The three major causes of undesired sheer
stresses are:
a) excessive tension in the web, which causes
longitudinal or machine-direction wrinkles in the central portion of the
web between rolls;
b) baggy edges in the web, which means a skewed
tension distribution exists which causes diagonal wrinkles radiating from
one edge near every roll into the unsupported region of the web;
c) non-flatness of the web which causes small “pockets”

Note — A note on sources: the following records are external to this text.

DFT results

Q: What does r2SCAN give for Nb2BeBP (space group P-6m2)?
A: The enthalpy of formation is -0.8 eV atom⁻¹.

Task: estimate the PBEsol result for tetragonal BaBeNiP2 (space group No. 119).
Answer: enthalpy of formation -0.8 eV atom⁻¹

Q: What does r²SCAN+rVV10 give for tetragonal CeClN (space group No. 129)?
A: The enthalpy of formation is -2.2 eV atom⁻¹.

Task: estimate the r²SCAN+rVV10 result for tetragonal HgLi2S2 (space group No. 115).
Answer: enthalpy of formation -0.9 eV atom⁻¹

Task: estimate the r²SCAN+rVV10 result for Tl2AgScF6 (space group Fm-3m).
Answer: enthalpy of formation -2.7 eV atom⁻¹

Q: What does r²SCAN+rVV10 give for trigonal As6Mg7Sr2 (space group No. 164)?
A: The enthalpy of formation is -1.0 eV atom⁻¹.

Q: What does HSE06 give for cubic Cs3Sb (space group Fm-3m)?
A: The enthalpy of formation is -0.4 eV atom⁻¹.

Q: What does r2SCAN give for hexagonal Co2H6La (space group No. 191) (no spin)?
A: The enthalpy of formation is -0.3 eV atom⁻¹.

Task: estimate the r²SCAN+rVV10 result for BiSbCl4 (space group P1).
Answer: enthalpy of formation -0.9 eV atom⁻¹

Task: estimate the r²SCAN+rVV10 result for Cs2Sn2S5 (space group C2/c).
Answer: enthalpy of formation -0.9 eV atom⁻¹

Q: What does HSE06 give for monoclinic AsO4P (space group No. 4)?
A: The enthalpy of formation is -1.8 eV atom⁻¹.

Task: estimate the r2SCAN result for Cs3Rh6Bi2As4 (space group I4/mmm).
Answer: enthalpy of formation -0.6 eV atom⁻¹

Task: estimate the r2SCAN result for monoclinic LaN2 (space group No. 15).
Answer: enthalpy of formation -1.0 eV atom⁻¹

Task: estimate the r²SCAN+rVV10 result for tetragonal Pt2Si2Sr (space group No. 129).
Answer: enthalpy of formation -1.0 eV atom⁻¹

Q: What does r2SCAN give for Pt2CuZn (space group P4/mmm)?
A: The enthalpy of formation is -0.4 eV atom⁻¹.

Task: estimate the r²SCAN+rVV10 result for monoclinic F2OSn (space group No. 15).
Answer: enthalpy of formation -2.4 eV atom⁻¹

of shear stress and random-appearing “trace” wrinkles throughout the body
of the web except on the rolls.
The first of these is cured by reducing
the gross tension in the web[4],
the second by introducing a Tension Profile Control
system into the web path wherever web flatness is critical, and the third by
providing alternating flotation and anchorage patterns under the web as it passes
over rolls. Each of these is explained
in more detail below.
Longitudinal Wrinkles
When any material is
pulled in one direction, it shrinks in the other two. Similarly, if a block of material is compressed, its lateral dimensions
increase by an amount proportional to the compression. The ratio of the change in the loaded direction
to the change in the off-axis dimensions is called Poisson’s ratio[5]. If a sheet of material is pulled in one dimension,
both its thickness and width must either change or lateral stresses must develop
to prevent the change. If the change
is permitted by the circumstances, the situation is called plane stress, but
if one of the lateral deformations is prevented by surrounding material, the
situation is called plane strain. In a thin, wide web, both situations exist, and the combination
produces shear stresses.
Near the edge of a sheet,
lateral deformations are not limited by surrounding material because of the
free edge. In the middle of the sheet
however, a narrowing element of the web pulls neighboring elements toward it
and tensile stresses arise to do so. As
it passes over a roll, the web is forced to be flat, but in mid-span the web
is free. If the web was tensioned
without moving, it would neck down, shown in dashed lines in the figure
below, getting narrower in the mid-span than at the supporting roll faces. The curvature of the edges would exert a tension
in the center to stabilize it. However,
if the web is running over the rolls under tension, then each little
patch of web meeting the roll must pass straight around a circumferential line
on the roll[6],
and the curvature of the edges of the web will be straightened out to the solid
lines shown in the figure i.e., the whole web will get narrower.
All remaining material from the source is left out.